Brown grew up on a farm in Saulston, graduating from Eastern Wayne High School in 1977. After two years at Mount Olive College, he received a theater arts degree from East Carolina University in 1982. In 1988, he returned to ECU to obtain a master's degree in elementary education. He is also certified in reading.
Those three areas of training -- reading, education and theater-- have all neatly come together, he said. In addition to working with youngsters to improve reading skills, he recently had a children's script published by Benchmark Education in New York.
The play, "Johnny Appleseed -- An American Legend," is part of the company's Readers Theater series, which promotes fluency and vocabulary growth.
North Drive has used the Readers Theater model for about three years. Brown described it as being like doing a play but with all the children seated, holding scripts in their hands.
Performances are done before small groups. Each student can invite someone from their classroom or another teacher to sit in.
But, Brown notes, "It's not about the audience. It's for the reader."
The scripts are written so that every character represents a different reading level.
"You can assign the parts without them actually knowing what they're getting as far as reading level," he said.
The biggest benefit of that, he said, is to give students a bit of confidence.
"Oral reading is one of the best ways to become a better read," Brown said, "It's kind of a lost art in a lot of ways."
Prior to writing the script for Benchmark, Brown said he had never considered submitting anything for publication.
"I have only written for my students or for myself," he said.
Two years ago, his principal Carol Artis asked Brown to put something together for Black History Month. "The Great African American Rhyme Travel Machine" was performed for a standing room only crowd at the school.
It would be the sample script he inadvertently sent in to Benchmark, prompting the editors to take notice of him.
"We had ordered a set of scripts from Benchmark," Brown explained. "Some of the plays had more characters than there were books. Every child has to hold a script and track with their finger. We needed them to send us more books.
"Just as a whim, I sent them a script so they'd think I knew what I was talking about. Four months later, I got an e-mail from an editor, interested in having me write something for the company."
That was in April 2006. Brown spent most of the summer break completing the project as a "writer for hire." In August, he turned in his final draft. Typically, he said, scripts are about 16 pages long and the performance piece runs about 15 minutes.
The script has just been released in soft cover form and will be available to schools nationwide in time for the fall, when "Johnny Appleseed" is usually presented to students, Brown said.
"Knowing that all across the United States there will be children holding something that I wrote, it's very gratifying," he said.
It is even more meaningful because the very audience Brown seeks to reach today was where he once was.
"When I was growing up, I was perceived as the smart nerd -- glasses, big nose -- but what they didn't know is that I struggled with reading," he said. "I was always the last one to finish reading, to turn in my test paper, always the first person to sit down in spelling bees.
"I was perceived as being smart but had to struggle to keep up, all the way through.

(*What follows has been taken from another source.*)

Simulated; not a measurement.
{"formula": "Lu2HgS4", "space_group": "Fd-3m", "property": "orbital make-up of the electronic states", "method": {"name": "r²SCAN, with Löwdin's projections of the states", "program": "our DFT code", "known_error": "In our tests on 61 crystals, our DFT code and VASP agreed within 0.05 eV on a centre and 1 point on a share nine times in ten, but another choice of orbitals often changes a share by 10 to 60% of itself, and typically moves a centre by 0.1 eV, or by 0.3 for an early metal's d and 0.7 for a metal's p."}, "notes": ["Our DFT code projects the states on free atoms' orbitals, made orthogonal by Löwdin's method, and our own script averages over energy, so counts and shares are approximate.", "A shell's centre is the mean energy of the middle 80% of its filled states, over all its element's atoms, and its marks are the means around their 10% and 90% points. Its count includes its share of the bonds, so a formally empty shell has one too.", "The shares of the highest filled and the lowest empty state are means over any states that are degenerate with them. Those within 0.3 eV can differ, since a flatter band nearby can outweigh that state.", "The d shell of Lu is wide enough to take in part of the neighbours' states, so its weight in the filled states can be too high.", "r²SCAN puts Lu's filled 4f levels too high, so their centre is too shallow.", "These states are calculated without spin–orbit coupling, which would split Hg 5d and Lu 4f."], "caution": "Some of these results are doubtful; see the notes after them.", "structure": {"origin_choice": 2, "cell": {"a": 11.082}, "sites": [["Lu", "16c", 0, 0, 0], ["Hg", "8b", 0.375, 0.375, 0.375], ["S", "32e", 0.2412, 0.2412, 0.2412]], "relaxed_in": "r²SCAN", "starting_structure": "a calculated one, made by putting other elements into a structure from the Materials Project or the Crystallography Open Database and relaxing it with the learned potential PET-OMat"}, "values": {"filled_shells": {"Lu 5d": {"electrons_per_atom": 1.8, "centre_eV": null, "lower_mark_eV": null, "upper_mark_eV": -1.3}, "Lu 4f": {"electrons_per_atom": 14.0, "centre_eV": -3.79, "lower_mark_eV": -3.9, "upper_mark_eV": -3.7}, "Hg 5d": {"electrons_per_atom": 10.0, "centre_eV": -6.2, "lower_mark_eV": -6.4, "upper_mark_eV": -4.7}, "S 3p": {"electrons_per_atom": 4.8, "centre_eV": -2.03, "lower_mark_eV": -4.3, "upper_mark_eV": -0.8}}, "shares_within_0.3_eV_of_the_valence_band_top_percent": {"S 3p": 89, "Hg 5d": 4, "Lu 5d": 3, "Lu 4f": 2, "the rest": 2}, "shares_within_0.3_eV_of_the_conduction_band_bottom_percent": {"Lu 5d": 38, "S 3p": 11, "the rest": 51}, "shares_of_the_highest_filled_state_percent": {"S 3p": 92, "Hg 5d": 4, "Lu 4f": 2, "the rest": 2}, "shares_of_the_lowest_empty_state_percent": {"Lu 5d": 41, "S 3p": 1, "the rest": 58}}, "ground_state": {"method": "r²SCAN", "program": "our DFT code", "energy_above_hull_meV_per_atom": 0, "magnetic_order": "none"}, "notes_on_the_results": {"notes": ["Part of Lu 5d lies far down, among the s bands, which pull its lower mark down to −12.0 eV, and can pull its centre too, which comes out at −3.87 eV, so neither is given as a value.", "Energies are from the valence-band top, and states are counted down to −12 eV, or −17 for Lu 5d, Hg 5d and S 3p. A shell may have gaps between its marks, so its centre is a mean and needn't be a level. Weight in a distant band can pull a mark far out, and the centre too.", "The rest of the states lies in shells that aren't named, such as most elements' outer s, or in no orbital, as between the atoms. At the conduction-band bottom it is so large that the named shells are a poor description. Most metals' empty p shells aren't projected on, so their neighbours' counts and shares take in part of that weight.", "The remaining notes are on the crystal's structure and ground state.", "Learned potentials relaxed some other structures of this formula and put them higher, and DFT didn't calculate them, so one may still be lower.", "Without spin–orbit coupling, a narrow gap in r²SCAN of a compound of Sb, Te, Hg or Tl can be too wide as well as too narrow."]}, "run_times": {"this_property": ["Our DFT code, r²SCAN single point with density of states (14 atoms, 5×5×5 k-mesh, 9×9×9 k-mesh for the density of states): 8 s on 16 vCPUs (AMD EPYC)."]}}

In graduate school, I got so behind in my assignments I had to plead with my classmate Jim Frye to read my reading assignments on tape for me."
Having struggled to be a good reader, Brown jumped at the opportunity to be a part of helping others succeed at it.
"Children, a lot of times, have low esteem," he said. "These Readers Theater pieces promote such joy in their little faces and minds because this is the first time they may have had some success."
"They're able to achieve something they have never been able to do before, without the threatening atmosphere."
In his 17th year teaching -- five at School Street Elementary, the last 12 at North Drive -- Brown said he isn't about to abandon the classroom for the publishing world. But it has sparked some new interests, he admits.
"I do have some things that I want to do. I'm really going to be passionate about any aspect of reading," he said.